• **HOW TO COMPLETE THIS TASK**: Using the data below, return all lines in which "distance" appears.

• **INPUT FOR THIS TASK**:
= Beginning of Section =

Calculated properties

InTi₃N₂ (P6₃/mmc), at 16 GPa | BEEF-vdW | density of states within about 0.4 eV of the Fermi level 0.495 states/eV per atom
Np₂Se₅ (P4₂/nmc) | rVV10 | density of states within about 0.4 eV of the Fermi level 1.209 states/eV per atom | spin polarisation near the Fermi level 87.79 %
In₅AgAuPd₅ (Cm), +0.5% biaxial strain in the (100) plane | PBEsol | density of states within about 0.4 eV of the Fermi level 0.386 states/eV per atom | energy relative to the unstrained cell 0.515 meV/atom | mean in-plane stress, positive in tension 0.925 GPa
Hg₃Sn₃Se₂Te₄ (C2/m), C2/m order with 33% unlike pairs | r2SCAN | density of states within about 0.4 eV of the Fermi level 0.400 states/eV per atom | energy relative to the Cm order 6.359 meV/atom
Rh₁₃Cr₃ (Amm2), at 8 GPa | r2SCAN | density of states within about 0.4 eV of the Fermi level 1.056 states/eV per atom | spin polarisation near the Fermi level 13.76 %
Ga₂NbZr₃C₂ (P-3m1) | OFR2 | density of states within about 0.4 eV of the Fermi level 0.366 states/eV per atom
Al₂CoRh (P4/mmm), P4/mmm order with 33% unlike pairs | PBEsol | density of states within about 0.4 eV of the Fermi level 0.364 states/eV per atom | spin polarisation near the Fermi level 10.78 % | largest spin moment on one atom 0.242 μB | energy relative to the Fm-3m order -16.69 meV/atom
Fe₅PdB₂ (Immm), no spin | TASK | density of states within about 0.4 eV of the Fermi level 1.331 states/eV per atom
PtSn₂NbTe₇Se (Pm), -0.75% uniaxial strain along [001] | MS1 | density of states within about 0.4 eV of the Fermi level 0.513 states/eV per atom
Ni₄Ru₂WNbSi₁₀ (C2), at 1.5 GPa | r2SCAN | density of states within about 0.4 eV of the Fermi level 0.245 states/eV per atom
Sc₄CSeS₂ (Imma), Imma order with 46% unlike pairs | r2SCAN | density of states within about 0.4 eV of the Fermi level 0.322 states/eV per atom | energy relative to the Cmmm order 61.26 meV/atom
AlIrO₄ (Cmmm) | AM05 | density of states within about 0.4 eV of the Fermi level 0.467 states/eV per atom
PbSnPd₆Zn₄ (C2/m) | SOGGA11 | density of states within about 0.4 eV of the Fermi level 0.386 states/eV per atom
SnC₁₂Si (R3m) | LDA | density of states within about 0.4 eV of the Fermi level 0.101 states/eV per atom
ReNbTa₂Se₈ (Pmm2) | rev-vdW-DF2 | density of states within about 0.4 eV of the Fermi level 0.417 states/eV per atom
PbSnSi₄CGe₅ (R3), +2.4% biaxial strain in the (0001) plane, other dimensions held | r2SCAN | density of states within about 0.4 eV of the Fermi level 0.119 states/eV per atom | energy relative to the unstrained cell 12.77 meV/atom | mean in-plane stress, positive in tension 3.952 GPa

Calculated properties

wurtzite AlN in P63mc, Nb on Al's site; r2SCAN meta-GGA; shortest Nb–N separation, defect charge +1 1.97 angstrom; off-centre displacement of the Nb atom at charge +1 0.16 angstrom; shortest Nb–N separation, defect charge 0 2.07 angstrom; off-centre displacement of the Nb atom at charge 0 0.27 angstrom; shortest Nb–N separation, defect charge -1 2.09 angstrom; off-centre displacement of the Nb atom at charge -1 0.24 angstrom
α-silicon nitride, Nb substitutional on Si (Nb_Si), Wyckoff 6c, CN = 4 (N), d_avg = 1.74 Å; DD-RSH-CAM; shortest Nb–N separation, defect charge +1 1.90 angstrom; off-centre displacement of the Nb atom at charge +1 0.10 angstrom; shortest Nb–N separation, defect charge 0 1.93 angstrom; off-centre displacement of the Nb atom at charge 0 0.17 angstrom; shortest Nb–N separation, defect charge -1 1.98 angstrom; off-centre displacement of the Nb atom at charge -1 0.27 angstrom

Crystal, Space group, Case, Theory, Result
tetragonal In4AsSb3, "I-42m, no. 121", -, MACE-MPA-0 (machine-learned potential), bulk modulus 43 GPa
monoclinic La4PtSeS2, "P2/m, no. 10", "N substitutional on S (N_S) (site 1 of 2), 1/8 substitution", HSE06, substitution energy 2.6 eV
orthorhombic TaNbMo2, "Cmm2, no. 35", -, HSE12s+SOC, density of states within about 0.2 eV of the Fermi energy 0.625 states/eV per atom; average electron speed at the Fermi level 6.159 10⁵ m/s
Au5Cu4, -, "(001) slab, around 7 angstroms thick, outermost gold swapped out for silver", HSE06, E_vac − E_F 4.1 eV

Compound, Symmetry, Case, Theory, Energy relative to the P4/mmm order with 33% unlike pairs [meV/atom]
FeCoAl2, P4/mmm, P4/mmm order with 67% unlike pairs, LDA, -3.604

Simulation summary

| Formula | Space group | Functional | Result |
|---|---|---|---|
| KPdTe | P4/nmm | r2SCAN+rVV10 | calculated E_gap 0.00 eV |
| V₃Ni₁₃Cu₂(010) surface | Cmmm | r²SCAN | work function φ 4.34 eV |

## SrPd2In [P63/mmc]
PBEsol results
volume: 23.1 Å³/atom

## Lu2CCl2 [R-3m], at 3 GPa
r2SCAN+D3(BJ) results
remark: doubtful
mean electron mass: 0.49 m_e

## plutonium monoantimonide [Fm-3m, No. 225]
LDA results
volume: 28.2 Å³/atom
experiment: volume 30.39 Å³/atom (diffraction)

## YSc2Se [R3m, No. 160]
PET-MAD-S 1.6 (machine-learned potential) results
lowest optical phonon at the zone centre (negative if imaginary): 83.16 cm⁻¹

## Ir5Ca [P6/mmm, No. 191], cell parameters taken from CaCo5
LDA results
density of states within about 0.2 eV of the Fermi level: 0.994 states/eV per atom

## Zr3S5Se [R3]
rMS-RPBEl results
calculated smallest direct gap: 1.531 eV

## PtIrGe2Si2 [R-3m, No. 166]
optB88-vdW results
density of states within about 0.2 eV of the Fermi level: 0.217 states/eV per atom

## Na2CsP [R3m, No. 160]
HSE12s results
calculated band gap: 0.56 eV

## CuLiS [Cmcm, No. 63]
r2SCAN results
density: 3.874 g/cm³
mean distance to the nearest neighbour: 2.417 Å
lattice constant a: 3.851 Å
lattice constant b: 6.669 Å
lattice constant c: 6.845 Å
mean distance from the Li site to its 2 nearest neighbours: 2.805 Å

## PbZn2Se4 [I-4, No. 82], cell parameters taken from Zn2SnSe4
GW (G0W0@HSE06) results
calculated band gap: 1.09 eV

## BiLa2Te [Cmme, No. 67]
PET-MAD-S 1.6 (machine-learned potential) results
volume: 35.5 Å³/atom

## hexagonal cadmium telluride
HSE06 results
volume: 35.3 Å³/atom
experiment: CdTe (F-43m): volume 34.01 Å³/atom (diffraction)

Simulation summary

Crystal	Space group	Theory	Result
rhombohedral Sb2AsP	R3m, rhombohedral	r2SCAN+rVV10	nearest neighbours (Sb–P) 2.64 Å; nearest neighbours (Sb–As) 2.70 Å
monoclinic Na3Pa2NpTe6	C2/m, monoclinic	r2SCAN+rVV10	nearest neighbours (Pa–Te) 3.11 Å; nearest neighbours (Np–Te) 3.15 Å; nearest neighbours (Na–Te) 3.17 Å
tetragonal Ti2NbAu	P4/mmm, tetragonal	r2SCAN meta-GGA	nearest neighbours (Ti–Nb) 2.78 Å; nearest neighbours (Ti–Au) 2.84 Å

= End of Section =

• **YOUR RESPONSE**:
mean distance to the nearest neighbour: 2.417 Å
mean distance from the Li site to its 2 nearest neighbours: 2.805 Å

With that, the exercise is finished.